Key Discussion Questions
Q: What are some ways you can prepare for a media interview and how do you respond to difficult questions during an interview?
Evaluate and fully understand the angle that the reporter is taking on the story. If the angle is general, come up with a list of talking points to get your message across without interrupting the reporter’s agenda. If you’re asked a question that doesn’t necessarily align with your organization’s message or a question that you are uncomfortable with, bridge your answer to what your message is.
Presentation is very important. What you’re wearing, how you stand, whether or not you make eye contact, etc. is all usable information; act like everything is on the record, because it is. If you’re unsure of what the reporter is asking, ask them to rephrase the question to ensure you’re both on the same page. Always follow up with the interviewer to see if they received everything they were looking for and when the story will be published.
Q: What’s the difference between paid and earned media?
Earned media is mainly comprised of results from public relations outreach using traditional, social media or guerrilla tactics. Media is in driver’s seat on choosing what to cover based on their judgment on news value, novelty, audience relevance and timing relevance.
Paid media is media that you pay for. Examples include digital advertising, radio, TV and billboards ads, as well as newer opportunities such as native advertising (social media) and public media sponsorship, venue
Q: How do you formulate your list of reporters, bloggers, etc. to work with?
Cision is a commonly used tool that is helpful for building media lists.
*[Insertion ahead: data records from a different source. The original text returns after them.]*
{"compound": "AlRhO3", "space_group": "I-42d, no. 122", "system": "(110) surface", "method": "ML-r²SCAN", "IP [eV]": 5.48}
{"compound": "NiHfO3", "space_group": "R3c", "system": "(11-20) surface", "method": "ML-r²SCAN+U", "IP [eV]": 6.36}
{"compound": "Mg3ZnIn8S16", "space_group": "P2/m, no. 10", "system": "(001) surface", "method": "ML-r²SCAN", "IP [eV]": 6.49}
{"compound": "Ca2PtO4", "space_group": "I4_1/acd, no. 142", "system": "(001) surface", "method": "ML-r²SCAN", "IP [eV]": 3.66}
{"compound": "W3S7", "space_group": "C2, no. 5", "system": "(001) surface", "method": "ML-r²SCAN+rVV10", "IP [eV]": 5.64}
{"compound": "Tl2WO6", "space_group": "P2/c, no. 13", "system": "(001) surface", "method": "ML-r²SCAN", "IP [eV]": 7.26}
{"compound": "KBiS2", "space_group": "C2/m, no. 12", "system": "(110) surface", "method": "ML-r²SCAN+rVV10", "IP [eV]": 4.53}
{"compound": "ZnFeIn2Ga2O7N", "space_group": "Cm, no. 8", "system": "(20-1) surface", "method": "ML-r²SCAN+U+rVV10", "IP [eV]": 6.06}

Machine-learning estimates for known or invented materials (not first-principles results)

crystal	space group	theory	refractive index
Tl$_{2}$Ti$_{8}$GeO$_{21}$	Imm2, orthorhombic	ML-B3LYP, of the electrons alone, at long wavelengths	2.34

Values estimated by a neural network for real and hypothetical materials (not simulated directly):

Compound  Space group  Theory  Imaginary dielectric function ε$_{2}$ (interband only) at 5 eV
EuRh$_{4}$In$_{8}$  I4/mmm, tetragonal  ML-r2SCAN meta-GGA  9.4
Ni$_{6}$ZnP  R$\bar{3}$m, rhombohedral  ML-r2SCAN meta-GGA  7.02
Ni$_{3}$Mg$_{2}$Ga$_{8}$  Cmmm, orthorhombic  ML-r2SCAN meta-GGA  6.90
Ti$_{4}$CoGe$_{8}$  Pmm2, orthorhombic  ML-r2SCAN meta-GGA  14.9
Ti$_{3}$MnFe$_{8}$Si$_{4}$  Pm$\bar{3}$m, cubic  ML-r2SCAN meta-GGA  11.2
Y$_{2}$ZrMn  P4/mmm, tetragonal  ML-r2SCAN meta-GGA  5.58
NdIr9Si2  I41/amd  ML-r2SCAN meta-GGA  8.8
TcBe$_{3}$  P6$_{3}$/mmc, hexagonal  ML-r2SCAN meta-GGA  7.92
WTc3C2  P-6m2  ML-r2SCAN meta-GGA  17.6
Y$_{2}$Pd$_{3}$AuSi$_{4}$  P$\bar{4}$m2, tetragonal  ML-r2SCAN meta-GGA  7.57
Rh$_{2}$InZn$_{2}$Ga$_{2}$  P$\bar{3}$m1, trigonal  ML-r2SCAN meta-GGA  9.3
Ba$_{3}$La$_{3}$Zn$_{8}$  Immm, orthorhombic  ML-r2SCAN meta-GGA  4.91
MgGaRh2  Cmmm  ML-r2SCAN meta-GGA  5.77
Ag4AuTe5  I4/m  ML-r2SCAN+rVV10  6.46
Ti$_{2}$V$_{3}$Al$_{3}$  Pmmm, orthorhombic  ML-r2SCAN meta-GGA  7.60
MgSn2Pd9  P4122  ML-r2SCAN meta-GGA  5.69
Mg$_{4}$CuSi$_{4}$As$_{2}$Pd$_{4}$  Immm, orthorhombic  ML-r2SCAN meta-GGA  8.05
LaAu$_{2}$Al  Pnma, orthorhombic  ML-r2SCAN meta-GGA  7.56
ScZrN$_{2}$  R$\bar{3}$m, rhombohedral  ML-r2SCAN+rVV10  5.47
Mg$_{2}$Au$_{8}$In  Immm, orthorhombic  ML-r2SCAN meta-GGA  4.25
Y$_{3}$Al$_{4}$Sn$_{4}$  Immm, orthorhombic  ML-r2SCAN meta-GGA  6.92
Pd$_{5}$Ag$_{4}$Ir$_{2}$  P$\bar{1}$, triclinic  ML-r2SCAN meta-GGA  4.78
Sc$_{2}$NiPd$_{3}$Ge$_{4}$  P$\bar{4}$m2, tetragonal  ML-r2SCAN meta-GGA  7.64
Ca$_{3}$GaGe$_{3}$  Imm2, orthorhombic  ML-r2SCAN meta-GGA  7.22
Sr$_{2}$CoZnGa$_{2}$  Ibam, orthorhombic  ML-r2SCAN meta-GGA  4.87
Tb2Pt4InAl3  P-4m2  ML-r2SCAN meta-GGA  7.56
La$_{9}$Y$_{3}$Al$_{8}$Ga$_{28}$  I4/mmm, tetragonal  ML-r2SCAN meta-GGA  7.69
La$_{2}$AgAu  Pmn2$_{1}$, orthorhombic  ML-r2SCAN meta-GGA  5.69
Mg8Fe3Sn2  Cmmm  ML-r2SCAN meta-GGA  4.54
Sc$_{9}$Fe$_{8}$Co$_{3}$Ir$_{3}$  P4/mmm, tetragonal  ML-r2SCAN meta-GGA  8.47
Sn$_{2}$Pt$_{2}$Al$_{3}$Si  Pbam, orthorhombic  ML-r2SCAN meta-GGA  8.08
Sn$_{3}$SeTe$_{3}$  P2$_{1}$/m, monoclinic  ML-r2SCAN+rVV10  5.85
ML estimates for known or invented materials (not simulated directly).

[ML-r2SCAN] Bi3Li2NaS6 in C2/m, temperature: 300: mean lattice thermal conductivity with one isotope of each element at 300 K by the Boltzmann equation in r2SCAN = 1.1 W/(m K)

It has various filter tools (region, industry, size, etc.), which can allow you to create detailed and targeted lists of media outlets interested in your work. Make specific notes and do research on local reporters and who reports on what consistently. Building a media list manually is possible, but can take more time.
Q: Why should I value earned media as part of my marketing strategy?
Third-party credibility – someone else telling your story or interpreting your messaging – is essential for a successful organization. People are more likely to believe something if they hear it from someone else rather than from the organization itself. The ability to repurpose and leverage earned media and have people share that information is a powerful tool for growing your reach and reputation.
Thank you all for joining us this week and contributing to our discussion on how to build relationships with news media effectively. Journalism and reporting continue to play an integral part in how we base our beliefs and values, and having a strong, reputable presence amongst the professionals in the field can ensure long-term success for your organization. We appreciate you all for joining our space and sharing your perspectives.